Now I am a senior, and while I’m not on this device tearing demons apart and robbing virtual banks as much as I used to, my room is still just as unkept as it was four years ago, save for the posters I have up on my wall now. And in the same way, I sit here typing away, but there’s a little less time now to get it all written down. So here is my best attempt at conceptualizing what makes journalism so important to me. Let me share a poem with you.
“When, in disgrace with fortune and men’s eyes,
I all alone beweep my outcast state,
And trouble deaf heaven with my bootless cries,
And look upon myself and curse my fate,
Wishing me like to one more rich in hope,
Featured like him, like him with friends possessed,
Desiring this man’s art and that man’s scope,
With what I most enjoy contented least;
Yet in these thoughts myself almost despising,
Haply I think on thee, and then my state,
(Like to the lark at break of day arising
From sullen earth) sings hymns at heaven’s gate;
For thy sweet love remembered such wealth brings
That then I scorn to change my state with kings.”
– “Sonnet 29” William Shakespeare
I love that. I remember hearing that at first and not truly grasping what Shakespeare’s bald Elizabethan brain was getting at, but then thinking back to my younger years. When I was a kid, I talked endlessly about anything from the moment I could talk. My mom worried tirelessly about making sure I could read and write, and spent the next 18 years wondering how to get me to stop. This babbling led me to be much like my room; unapologetic, messy, and stubborn, and when I grew older, the awareness of my messiness led me away from my own sense of self. It took me years to acknowledge that I couldn’t be happy pretending to be something I wasn’t, and I’m better for having to go through that now. But this poem connected to that for me. It speaks of a love so powerful that it overwhelms this desire to be better than what you already are. It’s loving who you are with that person more than the best version of yourself without them, it’s utter devotion. But there are people out there, people who are reading my very words right now, who couldn’t care less about this fluffy poem–and that’s okay.

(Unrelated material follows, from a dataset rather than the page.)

Simulation summary

When ZrSeS$_{2}$ (space group P2$_{1}$/m, No. 11) is calculated with r2SCAN+rVV10, the computed VBM–CBM gap is 0.87 eV.
When CuK$_{3}$O$_{2}$ (space group P4$_{2}$/mnm, No. 136) is calculated with HSE06 hybrid DFT, the computed direct gap E$_{g}$^dir is 3.31 eV.
Experimentally, SrTe (Fm-3m) has a bulk modulus of 40 GPa (powder, high-pressure X-ray diffraction). We ran r2SCAN+rVV10 on rock-salt SrTe (space group Fm-3m) and found that its bulk modulus B$_{0}$ is 37 GPa.
We ran r2SCAN meta-GGA on EuBeSbO5 (space group C2/c) (remark: the magnetic order is undecided) and found that its max. atomic moment is 5.96 μ_B, its spontaneous magnetization is 0.75 T and its ferromagnetic stabilization energy relative to the lowest competing magnetic order is 0.0 meV per magnetic atom.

I remember when I first saw Vincent Van Gogh’s “Starry Night.” A gorgeous painting, but I remember it more specifically for its significance in Doctor Who, a British show my parents introduced to me when I was little. In the show, time travellers meet with Vincent Van Gogh, and talk with the tortured artist.
37 years old. That was the age Vincent Van Gogh reached before commiting suicide. A brilliant artist who wasn’t appreciated while still alive. One of the best parts of Doctor Who is integrating historical figures into the storylines, allowing the audience to see them as the human beings they were. And for the rest of my life, these paintings will mean just a little more as they remind me of the time I spent watching these episodes with my family. But for many, these paintings might just be paintings, Van Gogh might just be some crazy old ginger dude, and that’s okay.
I love music, in all its sprawling complexity. I love the emotional and professional aspects of classical, from its ugly dissonant Perderecki’s and Schoenberg’s, to its sweet and reflective Brahm’s and Bach’s. I love the role that Rap plays in pushing boundaries, constantly revolving into new spaces and meshing with other genres. I love the thousands of lanes of electronic music, from the headbanging dubstep festivals to the boiler room jungle sets. But there are people who stick to their Taylor Swift, and people that stick to their own sonic spaces, and that’s okay.
Sometimes Journalism means looking at the inhumane until it becomes human. A headline is easy. A person is difficult, it always will be. It’s easy to laugh at the old man yelling on the street corner until you learn what war he fought in, or who stopped calling him, or what his apartment smelled like after his wife died. It’s easy to flatten people into categories, politics, usernames, generations, statistics. The internet is at our feet begging us to take the easy route. But the moments that have stuck with me throughout this journey were always things that were distant at first, and then became painfully human.
That’s why I became obsessed with stories. Not because stories make people better, because they don’t always. Not because stories save the world, because they often fail to. But because stories force us to sit still long enough to recognize each other. It’s that split second you realize you’re relating to the person you despise, empathizing with someone who represents everything you have spent your entire life fighting against, because the fight for understanding will always be more valuable than the fight against each other.
Because Journalism to me has never been about being yourself, or even acting as a mirror to reflect life back to its people (that’s called art). Not everyone cares about Sonnet 29, or the brushstrokes of Starry Night, or the churning tempo of a jungle set, but Journalism allows for the possibility to bridge that gap. It’s a tool that can translate something miniscule into something seriously impactful. It’s about becoming the person you don’t agree with, about embodying the differences this vast world has. It’s about embracing that part of you that leaves your room messy, that talks too much sometimes, that stays up late doing homework. Because the minute something different becomes scary, change isn’t possible.